ACTIVITY:
Using the lyrics command commit, give short replies to these:
(a) How many files were changed, and how many additions and deletions are shown?
(b) What English message does the added missing_api_key line hold in localization/en_en/music.yaml?
(c) Which import line is removed from musicbot/cogs/music/__init__.py?

Merge pull request #74 from r-Norge/fix/lyrics

fix lyrics command
r-Norge · Feb 12, 2023 · 768bc49 · 768bc49
2 parents b605de8 + 7612881
commit 768bc49
Show file tree

Hide file tree

Showing 3 changed files with 77 additions and 41 deletions.
diff --git a/localization/en_en/music.yaml b/localization/en_en/music.yaml
@@ -85,3 +85,4 @@ errors:
   right_channel: You need to be in the right voice channel
   my_channel: You need to be in my voicechannel
   full_channel: The channel is currently full
+  missing_api_key: API key is missing
diff --git a/localization/nb_no/music.yaml b/localization/nb_no/music.yaml
@@ -85,3 +85,4 @@ errors:
   right_channel: Du må være i riktig kanal
   my_channel: Du må være i samme stemmekanal som meg
   full_channel: Den kanalen er full
+  missing_api_key: API-nøkkel mangler
diff --git a/musicbot/cogs/music/__init__.py b/musicbot/cogs/music/__init__.py
@@ -9,7 +9,6 @@
 from lavalink.models import AudioTrack
 
 import asyncio
-import json
 import re
 import urllib.parse as urlparse
 from typing import List, Optional, Tuple
@@ -635,69 +634,104 @@ async def _history(self, ctx):
     @commands.cooldown(1, 5, commands.BucketType.guild)
     @commands.command(name='lyrics')
     async def _lyrics(self, ctx, *query: str):
+        """ Search for lyrics of a song """
+        # Check for API key
+        if not (genius_access_token := self.bot.APIkeys.get('genius')):
+            return await ctx.send(ctx.localizer.format_str('{errors.missing_api_key}'))
 
-        # TODO:
-        player = self.get_player(ctx.guild)
-
-        genius_access_token = self.bot.APIkeys.get('genius', None)
-
-        if genius_access_token is None:
-            return await ctx.send('Missing API key')
-
-        excluded_words = ['music', 'video', 'version', 'original', 'lyrics', 'lyric',
-                          'official', 'live', 'instrumental', 'audio', 'hd']
-
-        query_as_string = ' '.join(query)
-
-        if not query_as_string and player.is_playing and player.current:
-            query_as_string = player.current.title
-            query_as_string = re.sub(r'[-()_\[\]]', '', query_as_string)

ENTRIES SUPPLIED:

# Approximate values from a learned model (not simulated directly)

crystal  functional  remark  formation energy per atom (E_form) [eV per atom]
non-crystalline Zr41Ti39Ni20  ML-r²SCAN  a learned potential made the glass  -0.05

Estimates, from a fitted model

For each compound: ML-estimated atomic volume [Å³ per atom]; ML-estimated point of fusion [K]; ML-estimated bulk modulus [gigapascals]
ZnK2C4O8 = 12.74 839 44.4
V2Fe2O3 = 10.60 1908 166
TlSc3O = 17.42 1968 106
NbPr2C2 = 18.17 2092 113
Eu3F2Se2TaO4 = 16.33 1737 97
Sc2Ti2Ga5 = 17.17 1531 98
PtLi7N4 = 9.53 1201 78
Mo2Na2SO10 = 13.62 878 37.8
PdTmAs2 = 18.74 1395 103
AlCuW2O8 = 10.72 1477 166
Ba0.2Cd0.8S = 25.3 1505 51
TiCaSeO6 = 12.08 1462 108
BaGeAu3 (Pa-3) = 22.7 1236 73
LuCu3Ba2O7 = 13.21 1622 111
KGaS2O6 = 14.43 863 31.9
MnCe2GeS5 = 22.1 1479 63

compound, space group, case, theory, result
Bi2ZnTa3Zr3P9O40, "P2_1, #4", at a temperature of 300 K, ML-r2SCAN, κ-weighted median phonon speed 2.0 km/s
Pu6Ga3Sb2Au3, "I4/mmm, #139", -, ML-r2SCAN, imaginary part of the dielectric function at 633 nm 19
Y5Mg4Co4, I4/m, -, ML-r2SCAN, imaginary dielectric function ε2 (interband only) at 0.5 eV 64
CaRu3, "Cmcm, #63", -, ML-LDA, V/N 17 Å3/atom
Values estimated by a neural network (not first-principles results)

crystal; space group; functional; speed of sound (longitudinal) [km s⁻¹]
NaCuAgSbTe₂Se₂; P-6m2; ML-r²SCAN+rVV10; 3.1
Sc₃Ni; Pnma; ML-r²SCAN; 5.2
Sr₂HoNbO₆; P2₁/c; ML-r²SCAN; 6.4
Zr₂CuAg; P4mm; ML-r²SCAN; 4.8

Neural-network predictions for real and hypothetical materials:

formula  symmetry  method  result
Ga₂Ge₃Sc  C2/m, No. 12  ML-r²SCAN  reflectivity at the dip 56.0 %
Al₃Co₆O₁₆Po₁₈Pt₁₀V  P-1, No. 2  ML-r2SCAN+U shifted to the HSE06 gap  maximum theoretical PV efficiency for a 0.5-micrometer-thick absorber (direct absorption only) 16.1 %
C₃Pd₂V₂  C2/m, No. 12  ML-r²SCAN  CIE L* 77.9
Fe₄Ge₅S₂TeY₂  P4mm, No. 99  ML-r²SCAN  root-mean-square Fermi velocity 2.84 ×10⁵ m/s
Bi₂LaNa₃  P-3m1, No. 164  ML-r²SCAN  maximum phonon gap width Δω_max 8 cm^-1
Al₇Ga₃Ir₃Mg₃Sc₃  F-43m, No. 216  ML-r²SCAN  reflectivity at 650 nm 53.1 %
Ag₅BaZn₇  Imm2, No. 44  ML-r²SCAN  mean atomic volume 18.1 Å3/atom
LiCeOTe  P-4  ML-r2SCAN shifted to the HSE06 gap  Abbe number V_d 20.0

# Surrogate-model predictions (not calculations)

Within ML-r²SCAN+rVV10 with HSE06 band edges, the ZrGe(110)/Zn2SiO4(11-20) contact (remark: this method failed a lab check) is found to have an electron Schottky barrier of 1.23 eV.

Estimates, from a fitted model

# ML-estimated elastic modulus [GPa]; ML-estimated volume per atom [Å³]; ML-estimated Debye temperature [kelvins]
tetragonal DyNbSi (P4/nmm, No. 129) is 141 20.2 306
Sc3CrO6 is 239 11.11 668
LaFeSi2Ni2B2 is 222 13.02 513
W0.8O0.2 is 318 13.92 302
Ir₂N is 292 12.02 321
Y₂Zr₃C₂N₃ is 354 13.40 601
ZrTl₂Sn₂ is 79 24.6 181
TiNbZrHfMoC₅ is 439 11.56 650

Estimates, from a fitted model

# ML-estimated volume per atom [Å³ per atom]
GaAs$_{0.99}$Bi$_{0.01}$ 22.8
O$_{3}$CrN$_{3}$H 12.29
intermetallic LaSn$_{2}$ 28.6
SnZn$_{2}$C$_{10}$Cl$_{2}$O$_{10}$ 17.46
AgF$_{5}$N$_{6}$H$_{3}$ 11.71
ZnTl2O4 13.54
sodium cadmium iodide (Na$_{2}$CdI$_{4}$) 38.3
KSBrO$_{3}$ 19.54
Au2Se1.8S1.2 [R-3c] 22.6
YLiNa$_{2}$Ge$_{6}$O$_{15}$ 12.61
Sc$_{2}$Sr$_{3}$O$_{5}$I$_{2}$ 19.33
H$_{3}$C$_{2}$WN$_{3}$O 12.11
Ba2MnGe2O7 16.60
BrCuH5O2Pb4 16.97
PrSeH2O5F 12.14
InP2IO9 13.89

Machine-learning estimates for real and hypothetical materials (not simulated directly)

Crystal & Symmetry & Theory & Interband contribution to ε2 at 0.5 eV \\
\hline
Sn8Ag2Zn15Y12 & R-3m, No. 166 & ML-DFT-r2SCAN & 46 \\
Mg5Au4Ga4 & I4/m & ML-DFT-r2SCAN & 151 \\
ZnPt6Cu2 & P42/mnm, No. 136 & ML-DFT-r2SCAN & 132 \\
Ga3Os2Mg2 & C2/m, No. 12 & ML-DFT-r2SCAN & 42.4 \\
Sr9Ca6Co3B2Rh7 & C2/m & ML-DFT-r2SCAN & 43.5 \\
Pt2Ti5B8 & Immm, No. 71 & ML-DFT-r2SCAN & 60 \\
Rh6HfGe4 & P-31m, No. 162 & ML-DFT-r2SCAN & 39.9 \\
Hf2AuGa & P-3m1 & ML-DFT-r2SCAN & 55 \\
Pr16Y2ScInGa4 & P2/c & ML-DFT-r2SCAN & 83 \\
Y2SiS & R-3m, No. 166 & ML-DFT-r2SCAN & 14.2 \\
Al16Pd7Gd6 & Fm-3m, No. 225 & ML-DFT-r2SCAN & 63 \\
Bi2PdRh & Pm, No. 6 & ML-DFT-r2SCAN & 69 \\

SOLUTION BELOW:
(a) 3 changed files, with 77 additions and 41 deletions
(b) API key is missing
(c) import json